League Championship Series - Houston Astros v New York Yankees - Game Four Photo by Mike Stobe/Getty Images

The Dodgers shut down a pair of good offenses in the Diamondbacks and Cubs en route to winning the National League pennant, but now they face the best offense in baseball in their World Series matchup against the Astros.

Houston led all of baseball by averaging 5.53 runs per game during the regular season, the most prolific scoring offense since the 2009 Yankees.

The Astros slugged .478 as a team, the best mark since the 2003 Red Sox. Houston scored 501 runs on the road in 2017 — 6.19 runs per game — the highest total since the 1999 Indians.

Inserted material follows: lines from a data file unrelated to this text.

DFT results

Compound  Case  Theory  Remark  Transition level above valence band of amorphous InGaZnO4 (+2/+1) [eV]  Transition level above valence band of amorphous InGaZnO4 (+2/0) [eV]  Transition level above valence band of amorphous InGaZnO4 (+1/0) [eV]
an O vacancy with added NH near the interface of amorphous SiO2 on amorphous InGaZnO4 (model 2)  3.2 Å into the amorphous InGaZnO4 from interface 1  TASK  one site in one model; one charge is only metastable; the glass itself may hold the carrier; the passivant doesn't stay bonded at the defect; includes a wider rearrangement of the stack; the same calculation in HSE06 missed its lab check  -0.15  -0.11  -0.08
First-principles data

With AMSET in r²SCAN with spin-orbit coupling, we obtain for AgZn2InTe4 [I-4] (temperature: 300, carriers: electrons, doping: 19) a mobility of electrons at 300 K by AMSET of 1062 cm²/(V s), a Seebeck coefficient with 10¹⁹ electrons per cm³ at 300 K by AMSET of -71 μV/K and a peak power factor with electrons at 300 K by AMSET of 6.9 μW/(cm K²).
With AMSET in r²SCAN with spin-orbit coupling, we obtain for MgCdSe2 [P-4m2] (temperature: 300, carriers: electrons, doping: 19) a mobility of electrons at 300 K by AMSET of 204 cm²/(V s), a Seebeck coefficient with 10¹⁹ electrons per cm³ at 300 K by AMSET of -115 μV/K and a peak power factor with electrons at 300 K by AMSET of 4.9 μW/(cm K²).
Calculations on Sr5Au2O8 [I4/mmm] (temperature: 300, carriers: electrons, doping: 19) with AMSET in r²SCAN with spin-orbit coupling yield a mobility of electrons at 300 K by AMSET of 20 cm²/(V s), a Seebeck coefficient with 10¹⁹ electrons per cm³ at 300 K by AMSET of -227 μV/K and a peak power factor with electrons at 300 K by AMSET of 5.1 μW/(cm K²).
With AMSET in r²SCAN with spin-orbit coupling, we obtain for Cu2CdGeSeS3 [Cm] (temperature: 300, carriers: electrons, doping: 19) a mobility of electrons at 300 K by AMSET of 755 cm²/(V s), a Seebeck coefficient with 10¹⁹ electrons per cm³ at 300 K by AMSET of -93 μV/K and a peak power factor with electrons at 300 K by AMSET of 7.4 μW/(cm K²).
Calculations on Cd2SnGeP4 [I-4] (temperature: 300, carriers: electrons, doping: 19) with AMSET in r²SCAN with spin-orbit coupling yield a mobility of electrons at 300 K by AMSET of 2518 cm²/(V s), a Seebeck coefficient with 10¹⁹ electrons per cm³ at 300 K by AMSET of -76 μV/K and a peak power factor with electrons at 300 K by AMSET of 10.4 μW/(cm K²).
With AMSET in r²SCAN with spin-orbit coupling, we obtain for Ag3PSe4 [Pmn21] (temperature: 300, carriers: electrons, doping: 19) a mobility of electrons at 300 K by AMSET of 211 cm²/(V s), a Seebeck coefficient with 10¹⁹ electrons per cm³ at 300 K by AMSET of -122 μV/K and a peak power factor with electrons at 300 K by AMSET of 7.1 μW/(cm K²).
Calculations on TiNF [Pmmn] (temperature: 300, carriers: electrons, doping: 19) with AMSET in r²SCAN yield a mobility of electrons at 300 K by AMSET of 74 cm²/(V s), a Seebeck coefficient with 10¹⁹ electrons per cm³ at 300 K by AMSET of -326 μV/K and a peak power factor with electrons at 300 K by AMSET of 15.4 μW/(cm K²).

The Astros led the majors in doubles (346) and were second in home runs (238), and despite packing all that power they are not a free-swinging team. Houston was last in batting strikeouts (1,087), too.

Using weighted runs created plus (wRC+), which adjusts for home park and league, the Astros were head and shoulders above the rest of baseball this year at 121. Like OPS+, 100 is average here, and the higher the better. The Dodgers were fourth in baseball with a 104 wRC+ as a team, to put that in some context.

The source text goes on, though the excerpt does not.